Kapital focuses on collections

Diving deeper into

René Saul and Fernando Sandoval, co-founders at Kapital, on the fintech opportunity in LatAm

Interview
This business is not about lending, it's about collecting.
Analyzed 5 sources

Kapital is building a cash flow control system that happens to include credit, not a credit product that hopes repayment works out. The key advantage is seeing who paid, who still owes money, what invoices are due, and how fast cash actually turns, then using that live operating picture to decide limits, collect faster, and cross sell cards, payables, treasury, and working capital with less guesswork.
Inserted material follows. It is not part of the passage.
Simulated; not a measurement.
{"formula": "TlNbWO6", "space_group": "Imma", "property": "relaxed structure and formation energy", "method": {"name": "r²SCAN", "program": "our DFT code", "known_error": "On oxides and halides in our tests, it missed measured formation enthalpies by 0.07 eV per atom and volumes by 1% on average. Its competing phases and elements may have used any of our builds. Put on one zero, their energies agreed within 0.13 meV per atom in nine of ten, but about one magnetic run in fifty ended in another state."}, "notes": ["A learned potential took the relaxation's first steps, and DFT finished it. No distortion of lower symmetry was looked for, except any that an order of spins or orbitals brings, so the crystal may be unstable against one.", "The values with spin–orbit coupling rest on a further run, with no atom moved. All the others leave it out. In our tests on six compounds, our DFT code and VASP differed by 0.01 eV per atom on average in the coupling's effect on the formation energy.", "The hull is built from a list of measured and predicted phases of these elements, in the same method. Most of those were relaxed by a learned potential and then loosely by DFT, which in a few left the potential's cell as it was.", "In our tests the cohesive energies of 22 transition metals missed by 0.4 eV per atom on average, and a compound carries its elements' errors in proportion.", "Without spin–orbit coupling, which lowers free atoms of Tl, Pb, Bi and Po, the cohesive energy is too high.", "A label such as O1 counts that element's sites, in the structure's order.", "The formation energy is relative to hcp Tl, bcc Nb, bcc W and O₂ molecules.", "In a wide-gap oxide of Ti, V, Nb, Ta, Mo or W, the gap in r²SCAN is typically 0 to 15% below the measured edge of absorption, by our tests.", "With spin–orbit coupling a gap in r²SCAN is usually too narrow, so it needn't be nearer the real one than the gap without."], "structure": {"cell": {"a": 7.285, "b": 7.351, "c": 10.394}, "sites": [["Tl", "4e", 0, 0.25, 0.6651], ["Nb", "4a", 0, 0, 0], ["W", "4c", 0.25, 0.25, 0.25], ["O", "4e", 0, 0.25, 0.3071], ["O", "4e", 0, 0.25, 0.9333], ["O", "16j", 0.1892, 0.067, 0.1282]], "relaxed_in": "r²SCAN", "before_relaxation": {"source": "a calculated one from the Alexandria database", "space_group": "Imma", "cell": {"a": 7.414, "b": 7.473, "c": 10.56}, "sites": [["Tl", "4e", 0, 0.25, 0.6654], ["Nb", "4a", 0, 0, 0], ["W", "4c", 0.25, 0.25, 0.25], ["O", "4e", 0, 0.25, 0.308], ["O", "4e", 0, 0.25, 0.9337], ["O", "16j", 0.1893, 0.0668, 0.1278]]}}, "values": {"formation_energy_eV_per_atom": -2.345, "energy_above_hull_meV_per_atom": 24, "cohesive_energy_eV_per_atom": 6.07, "band_gap_eV": 3.22, "gap_is_direct": false, "least_direct_gap_eV": 3.35, "density_g_per_cm3": 6.89, "volume_Å3_per_atom": 15.46, "magnetic_order": "none", "formation_energy_with_spin_orbit_eV_per_atom": -2.317, "band_gap_with_spin_orbit_eV": 3.1, "least_direct_gap_with_spin_orbit_eV": 3.3, "dimensions_of_bonding": 3, "is_polar": false, "nearest_neighbours_Å": {"W–O": 1.9, "Nb–O": 1.96, "Tl–O": 2.79}, "neighbours": {"Tl": "5 O (1 at 2.79 and 4 at 3.27 Å) [4 more O at 3.46 Å]", "Nb": "6 O (2 at 1.96 and 4 at 1.98 Å) [NbO₆ octahedron]", "W": "6 O (4 at 1.90 and 2 at 1.92 Å) [WO₆ octahedron]", "O1": "2 W at 1.92 Å (144° apart)", "O2": "2 Nb at 1.96 Å (139° apart) and 1 Tl at 2.79 Å", "O3": "1 W at 1.90 Å, 1 Nb at 1.98 Å (W–O–Nb 142°) and 1 Tl at 3.27 Å"}, "shortest_distances_of_other_pairs_Å": {"W–W": 3.64, "Nb–W": 3.67, "Nb–Nb": 3.68, "Tl–Nb": 3.94}, "lowest_mixture_of_other_formulas": [{"formula": "TlNb5O13", "space_group": "Pbcm", "share_of_atoms": 0.422, "formation_energy_eV_per_atom": -2.757, "structure_is_by_analogy": true}, {"formula": "Tl2W2O7", "space_group": "P2_1/c", "share_of_atoms": 0.367, "formation_energy_eV_per_atom": -1.999, "structure_is_by_analogy": true}, {"formula": "Tl2W4O13", "space_group": "P1", "share_of_atoms": 0.211, "formation_energy_eV_per_atom": -2.138, "structure_is_by_analogy": true}], "energy_above_that_mixture_meV_per_atom": 3}, "notes_on_the_results": {"notes": ["Through its 5 O, Tl shares corners with 6 Nb and 4 W. Through its 6 O, Nb shares corners with 6 Tl, 2 Nb (Nb–O–Nb 139°) and 4 W. Through its 6 O, W shares corners with 4 Tl, 4 Nb and 2 W (W–O–W 144°).", "The crystal lies 24 meV per atom above another structure of this formula, one from our own calculations in space group Ima2. That structure has a formation energy of −2.369 eV per atom and 15.8 Å³ per atom, and is listed with 18 atoms in its primitive cell. On its own mesh of k-points, that structure's gap is 3.5 eV in r²SCAN.", "No moments survive from a start with parallel spins.", "The band gap is indirect, from a point near k = (0, 0.69, 0) to Γ. The least direct gap lies at a point near k = (0.25, 0, 1). Here k is in the reciprocal axes of the conventional cell."]}, "run_times": {"relaxation_and_ground_state": ["The learned potential PET-MAD, first guess at the structure, which DFT may not use (18 atoms): 8 s on 4 vCPUs (AMD EPYC).", "Our DFT code, r²SCAN single point, 2 runs (18 atoms): 10 s (3×3×3 k-mesh) and 29 s (45 k-points, spin-polarised) on 4 vCPUs (Intel Xeon).", "Our DFT code, r²SCAN relaxation, 2 runs (18 atoms): 8 s (5×5×5 k-mesh, 2 steps) and 12 s (45 k-points, 7 steps) on 16 vCPUs (Intel Xeon).", "Our DFT code, r²SCAN single point with band energies (18 atoms, 45 k-points, bands at 55 k-points): 12 s on 16 vCPUs (Intel Xeon).", "Our DFT code, r²SCAN single point with band energies, 2 runs (18 atoms, 45 k-points): 19 s (bands at 15 k-points) and 25 s (bands at 34 k-points) on 4 vCPUs (Intel Xeon).", "Our DFT code, r²SCAN+SOC single point with band energies, 2 runs (18 atoms, 3×3×3 k-mesh): 9 s (with a search for the band edges over many further k-points) and 10 s (bands at 13 k-points) on 16 vCPUs (Intel Xeon).", "Together these used 20 vCPU-minutes."]}}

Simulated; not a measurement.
{"formula": "CaSnSe3", "space_group": "R-3", "property": "orbital make-up of the electronic states", "method": {"name": "r²SCAN+rVV10, with Löwdin's projections of the states", "program": "our DFT code", "known_error": "In our tests on 61 crystals, our DFT code and VASP agreed within 0.05 eV on a centre and 1 point on a share nine times in ten, but another choice of orbitals often changes a share by 10 to 60% of itself, and typically moves a centre by 0.1 eV, or by 0.3 for an early metal's d and 0.7 for a metal's p."}, "notes": ["Our DFT code projects the states on free atoms' orbitals, made orthogonal by Löwdin's method, and our own script averages over energy, so counts and shares are approximate.", "A shell's centre is the mean energy of the middle 80% of its filled states, over all its element's atoms, and its marks are the means around their 10% and 90% points. Its count includes its share of the bonds, so a formally empty shell has one too.", "Energies are from the valence-band top, and states are counted down to −17 eV. A shell may have gaps between its marks, so its centre is a mean and needn't be a level. Weight in a distant band can pull a mark far out, and the centre too.", "The shares of the highest filled and the lowest empty state are means over any states that are degenerate with them. Those within 0.3 eV can differ, since a flatter band nearby can outweigh that state.", "The rest of the states lies in shells that aren't named, such as most elements' outer s, or in no orbital, as between the atoms. Most metals' empty p shells aren't projected on, so their neighbours' counts and shares take in part of that weight.", "The empty d shell of Ca is projected on for the shares, and not for the counts.", "The d shell of Ca is wide enough to take in part of the neighbours' states, so its weight in the filled states can be too high.", "These states are calculated without spin–orbit coupling, which would split Se 4p and Sn 5p.", "The remaining notes are on the crystal's structure and ground state.", "The gap in r²SCAN+rVV10 is typically 20 to 30% too narrow, by our tests."], "values": {"filled_shells": {"Sn 5s": {"electrons_per_atom": 1.2, "centre_eV": -7.38, "lower_mark_eV": -12.9, "upper_mark_eV": -5.3}, "Sn 5p": {"electrons_per_atom": 2.0, "centre_eV": null, "lower_mark_eV": null, "upper_mark_eV": -1.8}, "Se 4p": {"electrons_per_atom": 4.8, "centre_eV": -1.61, "lower_mark_eV": -4.2, "upper_mark_eV": -0.3}}, "shares_within_0.3_eV_of_the_valence_band_top_percent": {"Se 4p": 94, "Ca 3d": 3, "Sn 5p": 1, "the rest": 2}, "shares_within_0.3_eV_of_the_conduction_band_bottom_percent": {"Se 4p": 49, "Sn 5s": 32, "Ca 3d": 9, "Sn 5p": 1, "the rest": 10}, "shares_of_the_highest_filled_state_percent": {"Se 4p": 97, "Ca 3d": 1, "the rest": 1}, "shares_of_the_lowest_empty_state_percent": {"Se 4p": 35, "Sn 5s": 31, "Ca 3d": 2, "the rest": 32}}, "structure": {"cell": {"a": 6.995, "c": 19.361}, "sites": [["Ca", "6c", 0, 0, 0.1437], ["Sn", "6c", 0, 0, 0.3416], ["Se", "18f", 0.0166, 0.3792, 0.9201]], "relaxed_in": "r²SCAN+rVV10", "starting_structure": "a calculated one from the Alexandria database"}, "ground_state": {"method": "r²SCAN+rVV10", "program": "our DFT code", "energy_above_hull_meV_per_atom": 110, "magnetic_order": "none"}, "notes_on_the_results": {"notes": ["Part of Sn 5p lies far down, among the s bands, which pull its lower mark down to −12.2 eV, and can pull its centre too, which comes out at −5.04 eV, so neither is given as a value."]}, "run_times": {"this_property": ["Our DFT code, r²SCAN+rVV10 single point with density of states, 2 runs (10 atoms, 5×5×5 k-mesh, 10×10×10 k-mesh for the density of states): 25 to 30 s each on 16 vCPUs (AMD EPYC).", "Of these, the runs added for the analysis of the shells (methods run: r²SCAN+rVV10) used 8.0 vCPU-minutes.", "Of these, the runs added for the analysis of the band edges (methods run: r²SCAN+rVV10) used 6.7 vCPU-minutes.", "A calculation may also rest on runs that weren't added for it."]}}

  • Kapital starts with the business dashboard. It pulls in e invoices, receivables, payables, sales, and expenses, then charges a monthly fee for that operating view. Lending sits on top of that data, which makes underwriting closer to reading the companys cash register than reviewing stale financial statements.
  • This is why management talks about collection before lending. In LatAm SMB finance, the real risk is not whether a customer wants credit, but whether cash arrives on time when big buyers stretch payment terms from 90 to 120 or 150 days. Kapitals products are built to close that gap and get paid back from observed business flow.
  • The contrast with U.S. players like Brex and Ramp is concrete. Those products center on card spend and expense controls, while Kapital tries to own both sides of the ledger, money out and money in. Comparable LatAm players like CloudWalk also use payment data to improve underwriting, showing how transaction visibility becomes the core moat.

The next phase is deeper automation of the finance loop. As Kapital adds AI reporting, payment automation, treasury, and supplier financing on top of bank account visibility, the winner in LatAm SMB fintech will look less like a card issuer and more like the system that sees cash earliest, moves it fastest, and collects it most reliably.